5. Short technical comparison table
|
Topic |
EN 1337-7 (Europe) |
ASTM D5977 (USA) |
GB/T / TB/T (China) |
|
Primary reference |
EN 1337-7 + EN 1337-2 |
ASTM D5977 + AASHTO |
GB/T 17955, TB/T 3320 |
|
Units |
Metric |
Inch-pound |
Metric |
|
Sliding material |
PTFE / UHMWPE option |
PTFE + stainless pairing |
PTFE, railway stricter |
|
Horizontal load |
Contact stress check |
≤ ~10% vertical (typical) |
Similar; rail stricter |
|
Tests & QA |
Dimensional, QA, sliding |
Friction, NDT, mill certs |
QC, sampling, 3rd-party |
|
Applications |
Civil bridges |
Bridges, civil structures |
Domestic bridges, rail |
6. Procurement & specification checklist
- 1. Specify standard and edition.
- 2. State units (metric/imperial).
- 3. Require material certs for steel/PTFE.
- 4. Require QA & NDT.
- 5. Request sliding performance test data.

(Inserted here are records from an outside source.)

{"formula": "rhombohedral yttrium hypocarbide", "sg": "#166", "case": "biaxially strained by +1.5% in the (0001) plane", "experimental value": "unstrained Y2C (R-3m): volume 22.71 Å³/atom (diffraction)", "xc": "PBE", "V/N [Å³/atom]": 23.6}
{"formula": "cubic ZnLa", "sg": "#221", "experimental value": "volume 26.37 Å³/atom (diffraction)", "xc": "PBEsol", "V/N [Å³/atom]": 25.1}
{"formula": "γ-molybdenum monocarbide", "sg": "#187", "case": "-0.75% [11-20] uniaxial strain", "xc": "PBE", "V/N [Å³/atom]": 10.3}
{"formula": "rock-salt TiC", "sg": "Fm-3m", "experimental value": "volume 10.13 Å³/atom (diffraction)", "xc": "PBE", "V/N [Å³/atom]": 10.2}
{"formula": "cubic AlB₃N₄", "sg": "#215", "xc": "PET-MAD-S 1.6 (machine-learned potential)", "V/N [Å³/atom]": 7.0}
{"formula": "alpha-ditantalum carbide", "case": "biaxially strained by -2.4% in the (0001) plane", "experimental value": "unstrained Ta2C (P-3m1): volume 13.77 Å³/atom (293 K, diffraction)", "xc": "RPBE", "V/N [Å³/atom]": 13.7}
{"formula": "elemental silicon-I", "case": "6 GPa", "experimental value": "Si (Fd-3m) at ambient pressure: volume 20.02 Å³/atom (300 K, diffraction)", "xc": "r2SCAN+rVV10", "V/N [Å³/atom]": 19.0}
{"formula": "rhombohedral LiO₃Br", "sg": "#160", "xc": "r²SCAN", "V/N [Å³/atom]": 16.1}
{"formula": "Nb", "sg": "Im-3m", "experimental value": "volume 18.56 Å³/atom (diffraction)", "xc": "PET-OMat-S (machine-learned potential)", "V/N [Å³/atom]": 18.3}
{"formula": "tetragonal AlBP₂", "sg": "#115", "case": "5 GPa", "xc": "PBEsol", "V/N [Å³/atom]": 15.1}
{"formula": "tetragonal ZrCo₂Si₂", "sg": "#139", "case": "10 GPa", "xc": "PET-OMAD-S (machine-learned potential)", "V/N [Å³/atom]": 12.5}
{"formula": "monoclinic Mg₂SrSb₂", "sg": "#12", "experimental value": "Mg2SrSb2 (P-3m1): volume 29.96 Å³/atom (diffraction)", "xc": "PBEsol", "V/N [Å³/atom]": 29.7}
{"formula": "MoP2", "sg": "P6/mmm", "xc": "PBE", "V/N [Å³/atom]": 14.0}
{"formula": "trigonal Bi₂Mg₂Ba", "sg": "#164", "experimental value": "volume 33.63 Å³/atom (diffraction)", "xc": "PBEsol", "V/N [Å³/atom]": 33.3}
{"formula": "α-elemental boron", "sg": "#166", "case": "biaxially strained by -3% in the (0001) plane", "experimental value": "unstrained B (R-3m): volume 7.32 Å³/atom (diffraction)", "xc": "PBEsol", "V/N [Å³/atom]": 6.7}
{"formula": "Cu3Au-type Cu₃Pt", "xc": "PBEsol", "V/N [Å³/atom]": 12.4}
{"formula": "tetragonal Al₅MoTaTi", "sg": "#123", "xc": "r2SCAN+SOC", "V/N [Å³/atom]": 15.7}
{"formula": "B1 muriate of potash", "experimental value": "volume 31.08 Å³/atom (298 K, diffraction)", "xc": "PBEsol+D3(BJ)", "V/N [Å³/atom]": 28.6}
{"formula": "tetragonal AlRu₂Ta", "sg": "#123", "xc": "AM05", "V/N [Å³/atom]": 14.3}
{"formula": "wurtzite SiGe", "sg": "P63mc", "case": "+2.4% biaxial strain in the (0001) plane", "xc": "LDA", "V/N [Å³/atom]": 21.4}
{"formula": "rhombohedral AlInNSb", "sg": "#160", "xc": "r²SCAN", "V/N [Å³/atom]": 21.6}
{"formula": "trigonal trimagnesium diantimonide", "sg": "#164", "case": "biaxially strained by -1.5% in the (0001) plane", "experimental value": "unstrained Mg3Sb2 (P-3m1): volume 26.18 Å³/atom (diffraction)", "xc": "r²SCAN", "V/N [Å³/atom]": 25.6}
{"formula": "CaF2", "sg": "Fm-3m", "case": "-0.5% biaxial strain in the (001) plane", "experimental value": "unstrained CaF2 (Fm-3m): volume 13.59 Å³/atom (diffraction)", "xc": "PET-OMat-S (machine-learned potential)", "V/N [Å³/atom]": 13.9}
{"formula": "orthorhombic thallium monoiodide", "sg": "#63", "experimental value": "volume 38.86 Å³/atom (diffraction)", "xc": "PBEsol", "V/N [Å³/atom]": 36.9}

- 6. Define acceptance tests clearly.
- 7. Provide installation/maintenance instructions.
- 8. Define warranty & spare parts.
- 7. Typical applications
• Highway and rail bridges
• Interchange flyovers
• Industrial supports
8. Common pitfalls
• Ambiguous standard references
• Assuming PTFE properties
• Neglecting horizontal load testing
• Missing NDT on welds
9. Recommendations
Western clients should specify the exact standard edition, require 3rd-party inspection, define sliding tests under expected loads, and consider seismic/rail project needs.
Closing summary
EN 1337-7, ASTM D5977, and Chinese GB/T/TB/T describe fundamentally the same type of bearing, with differences in units, test requirements, and conservatism. For cross-border procurement, specify the exact standard edition, require certificates and tests, and define sliding performance under expected service conditions.